» How to complete this task:
According to the text on crape myrtle and beautyberry, which USDA hardiness zones are listed in the entry that gives a blooming season of "mid summer and fall"?

Crape myrtle comes in dwarf varieties (up to 3 feet , or 1.5 meters) and large ones, which are ideal for big view blocks in fairly spacious gardens, but only informal ones.

  • Hardiness: USDA zones 6 to 9.
  • Light exposure: full Sun.
  • Blooming season: mid summer and fall.
  • Size: 6 to 15 feet tall and in spread (1.8 to 4.5 meters). 
  • Soil requirements: medium rich and well drained loam, clay, chalk or sand based soil with pH from mildly alkaline to mildly acidic. It is drought and heavy clay tolerant.

4: Beautyberry (Callicarpa americana)

Beautyberry (Callicarpa americana)

Beautyberry shrubs will shield you from prying eyes fast and, well, the name says it: with beauty. The branches are long and thin, filled with broad, mid green leaves that start in spring and cover the bush till late fall.

» Records supplied:
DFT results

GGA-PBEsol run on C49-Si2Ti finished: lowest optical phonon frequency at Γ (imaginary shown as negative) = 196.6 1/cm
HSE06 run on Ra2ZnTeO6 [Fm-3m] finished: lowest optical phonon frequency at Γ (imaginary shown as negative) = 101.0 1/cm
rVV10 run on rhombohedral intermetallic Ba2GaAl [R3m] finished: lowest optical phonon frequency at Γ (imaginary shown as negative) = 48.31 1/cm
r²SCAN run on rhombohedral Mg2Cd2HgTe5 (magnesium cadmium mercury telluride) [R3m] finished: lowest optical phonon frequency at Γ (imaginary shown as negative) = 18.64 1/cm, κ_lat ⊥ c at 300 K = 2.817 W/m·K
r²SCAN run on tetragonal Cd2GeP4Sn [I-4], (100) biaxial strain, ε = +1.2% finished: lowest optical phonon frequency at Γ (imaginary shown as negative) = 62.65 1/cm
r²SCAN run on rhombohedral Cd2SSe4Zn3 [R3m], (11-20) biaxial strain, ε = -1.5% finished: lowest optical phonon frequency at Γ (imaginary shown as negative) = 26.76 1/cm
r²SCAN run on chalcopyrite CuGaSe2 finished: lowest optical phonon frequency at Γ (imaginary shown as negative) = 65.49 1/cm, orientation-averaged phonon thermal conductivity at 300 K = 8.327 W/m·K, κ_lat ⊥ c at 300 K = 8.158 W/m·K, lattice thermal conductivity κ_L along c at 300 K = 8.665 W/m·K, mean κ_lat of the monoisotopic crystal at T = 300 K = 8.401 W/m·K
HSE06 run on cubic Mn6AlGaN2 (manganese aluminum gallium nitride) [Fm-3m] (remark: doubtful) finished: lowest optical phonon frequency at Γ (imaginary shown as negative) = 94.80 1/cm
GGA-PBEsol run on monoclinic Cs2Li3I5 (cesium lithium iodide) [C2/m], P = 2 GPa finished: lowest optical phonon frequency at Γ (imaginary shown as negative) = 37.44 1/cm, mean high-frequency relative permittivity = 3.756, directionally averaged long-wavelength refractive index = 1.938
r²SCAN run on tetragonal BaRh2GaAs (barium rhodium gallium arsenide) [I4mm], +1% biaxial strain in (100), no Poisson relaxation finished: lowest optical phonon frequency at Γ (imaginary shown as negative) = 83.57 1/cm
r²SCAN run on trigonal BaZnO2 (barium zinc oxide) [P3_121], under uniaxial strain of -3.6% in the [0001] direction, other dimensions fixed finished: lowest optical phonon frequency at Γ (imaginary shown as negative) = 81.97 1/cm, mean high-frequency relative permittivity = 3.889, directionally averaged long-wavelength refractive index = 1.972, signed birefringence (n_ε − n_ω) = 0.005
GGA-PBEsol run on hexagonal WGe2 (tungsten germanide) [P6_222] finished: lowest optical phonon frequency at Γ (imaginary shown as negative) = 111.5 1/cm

» Response to the task:
USDA zones 6 to 9.